According to the forum thread about convex nations, which non-country does whatzit offer as another suggestion?

» **Passage provided**:
○ ○ ○ ○

What if you add in the territorial waters of Nauru? The curve in the island itself is negated by the straight-line naval border with Kiribati. Looks convex from here.
posted by ormondsacker at 6:27 PM on May 23, 2008


Best answer: if there is no convex nation what is the smallest group of nations that is convex?
Well, if you accept the shorelines-suck axiom, you're looking for a cluster of landlocked countries. None of those clusters fit the bill either. Can I make you feel better by offering another non-country, Saskatchewan?
posted by whatzit at 6:27 PM on May 23, 2008


Sealand, sort of. If you don't consider its inherent three-dimensionality (i.e. it's impossible to get from one tower straight to the other; you have to travel up to the platform first). And, uh, if you consider it a country.
posted by Flunkie at 6:27 PM on May 23, 2008 [1 favorite]


Vatican City is awfully close. San Marino not so much, I think the borders follow the mountain tops. If you ignore the harbours Monaco is also close.
posted by Nelson at 6:28 PM on May 23, 2008


If you think that Monaco is close*, then consider Belize, which is arguably closer, and a whole hell of a lot larger.

*: which I don't, but hey, whatever
posted by Flunkie at 6:38 PM on May 23, 2008


Singapore is really, really close. Looks like the lines for some parts of the island of Tekong Basore to parts of the area around the town (or, uh, whatever) of Sembawang just barely graze into Malaysia, but besides that, it looks concave to me.
posted by Flunkie at 6:50 PM on May 23, 2008


Tekong Basore
By which I mean Tekong Besar. Apparently.
posted by Flunkie at 6:52 PM on May 23, 2008


Nauru is very close. I believe it's territorial waters is (are?) convex - the non-convex parts are smoothed out by the 22km bubble.
posted by aubilenon at 6:55 PM on May 23, 2008


aubilenon - yeah, I said that earlier.

Here is the territorial waters site. Here is convex Nauru (black border).
posted by ormondsacker at 6:59 PM on May 23, 2008


but besides that, it looks concave to me.
And by which, I mean "but besides that, it looks convex to me". Sheesh.
posted by Flunkie at 6:59 PM on May 23, 2008


if you decrease the measuring precision some of curves making the shape concave will become straight lines.
posted by drscroogemcduck at 7:00 PM on May 23, 2008


Best answer: The JSTOR article does let us know how we might stretch and deform the currently existing borders to create a world that's similar, but with convex countries. Thrako could potentially implement his question.

Wikipedia on landlocked countries lists contiguous groups of landlocked nations, and none of them work.

I checked certain less-recognized, but still serious business countries and recognized microstates like Andorra and Liechtenstein, and they're also out.

○ ○ ○ ○

» **Entries shown**:
DFT results

When the reaction [C2H3O2]* + RuCp2 → C5H5* + [C2H3O2]Ru(C5H5) (RuCp2 = bis(cyclopentadienyl)ruthenium) at a full inhibitor layer of acetic acid (bound by AcOH + OH* → C2H3O2* + H2O; 3.4 per nm²) on a-SiO2 with a surface OH coverage of 4.1 per nm² (1.45 nm² cell) is calculated with rev-vdW-DF2//r2SCAN+rVV10 (remark: not checked against measurements; from a constrained structure, not a true saddle; one patch of a glass that a learned potential made; the slab has a lower form), the saddle-point energy relative to the isolated reactants is 3.21 eV and the surface reaction barrier starting from the adsorbed state is 3.79 eV.
When an In atom (neighbours O at 2.08, 2.14, 2.21, 2.26 and 2.28 Å; H at 1.89 Å; nearest metal Zn at 3.02 Å; 1.89 Å from the defect) at an O vacancy holding two H (charge 0; as two H on metals; the missing O was bonded to 3 In and 1 Zn; nearest metals Zn at 1.9 Å, In at 2.2 Å, In at 2.2 Å, In at 2.3 Å and Zn at 3.0 Å) in InGaZnO4 (amorphous) is calculated with r2SCAN ΔSCF (remark: not checked against measurements; a learned potential made the glass), the core-electron binding energy shift ΔCEBE of In 3d from the In mean in the defect-free film is -0.08 eV.
We ran PBEsol on the Si surface vacancy on ThSi2-structured LaSi2(001) with Si termination (ideal cut, lowest-energy termination) (remark: not checked against measurements; its lowest form is 2 × Si vacancy plus Si adatom; this ideal face wouldn't be stable in equilibrium) and found that its E_f,eff (300 °C, stoichiometric bulk reference) is -0.36 eV.
We ran rev-vdW-DF2 on the reaction Ta(N(CH3)2)3(NH)* → Ta(HN(CH3)2)(N(CH3)2)2N* on N-terminated ε-TaN(10-11) (remark: this method puts whole depositions too far uphill) and found that its ΔEr (each adsorbed species calculated separately) is 0.38 eV.
We ran ωB97M-V//ωB97X-D3(BJ) on the gas-phase ligand exchange Ru(CH3)Cp(CO)2 + BH3 → RuHCp(CO)2 + BH2CH3 (remark: not checked against measurements) and found that its 298 K activation enthalpy for the singlet channel measured from the separated-reactant asymptote is 74.7 kJ/mol.
When the gas-phase reaction Se(NiPr2)2 → Se(NHiPr)(NiPr2) + propene is calculated with ωB97M(2)//PBE0-D3(BJ) (remark: not checked against measurements), the reaction enthalpy at 298 K is 60.6 kJ/mol.
When Li diffusion by exchange with a vacancy in nickel monoaluminide (NiAl) [Pm-3m] (on Ni's site, paired with a vacancy of Ni) is calculated with r²SCAN, the net atomic charge of Li from Bader analysis, lowest-energy state is 0.81 e, the m_Li, lowest-energy state is 0.0 Bohr magnetons, the ground-state relaxation volume is -0.4 Å3, the shortest Li-Al distance in the lowest-energy state is 2.51 Å and the shortest Li-Ni distance in the lowest-energy state is 2.84 Å.
When an O atom (bonded to 3 Ga; 3.29 Å from the defect) (the higher in coupling of 2 such) at interstitial H (charge -1; as a hydroxyl; nearest metals Ga at 2.2 Å, Ga at 2.7 Å, Ga at 3.0 Å, Ga at 3.2 Å and Ga at 3.3 Å) in Ga2O3 (amorphous) is calculated with HSE06 on r2SCAN geometries (remark: such values missed their lab check; a learned potential made the glass; metals trap two of the electrons, and in HSE06 such forms are almost never as stable as charge +1; includes a lasting rearrangement of the glass), the oxygen-17 quadrupolar coupling C_Q is 6.82 MHz.
When the etch step *RhBr + *Br → RhBr2(g) (the Rh is an adatom, and takes Br from the terrace) on Rh(111) with its terrace covered by 4.0 Br per nm² (0.99 nm² cell) is calculated with RPBE//r2SCAN+rVV10 (remark: not checked against measurements; its electronic state is in doubt; r2SCAN+rVV10's magnetism here may be an artefact; the open-shell product is less sure), the ΔE_des of the gaseous product is 2.55 eV and the desorption energy of the gaseous product relative to its most stable adsorbed state found is 2.71 eV.
We ran rev-vdW-DF2 on ring fragment cyclo[C(C(C)(CH3))CCC(C)CHCH] adsorbed on the Ru(0001) facet and found that its nearest surface Ru distance from adsorbate C is 1.94 Å and its longest carbon-carbon bond length in the adsorbate is 1.49 Å.
We ran HSE06 on r2SCAN geometries on a Zn atom (bonded to 4 O; 3.43 Å from the defect) at an O vacancy holding one H (charge -1; as H on metal; the missing O was bonded to 2 Ga and 1 Zn; nearest metals In at 1.8 Å, Zn at 2.1 Å, Ga at 2.7 Å, In at 3.0 Å and Ga at 3.1 Å) in amorphous In-Ga-Zn-O (In:Ga:Zn = 1:1:2) (remark: such values missed their lab check; a learned potential made the glass; it may ionize in a larger cell; metals trap two of the electrons, and in HSE06 such forms are almost never as stable as charge +1; the sign means little, as η is near 1) and found that its ⁶⁷Zn quadrupolar coupling constant C_Q is -16.5 MHz.
When the reaction CH2C(O)CHCC* → CCCHCO* + CH2* on Si-terminated CoSi2(111) is calculated with r2SCAN+rVV10//rev-vdW-DF2 (remark: not checked against measurements), the ΔEr (each adsorbed species calculated separately) is 0.85 eV.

○ ○ ○ ○

» **Completed task**: Saskatchewan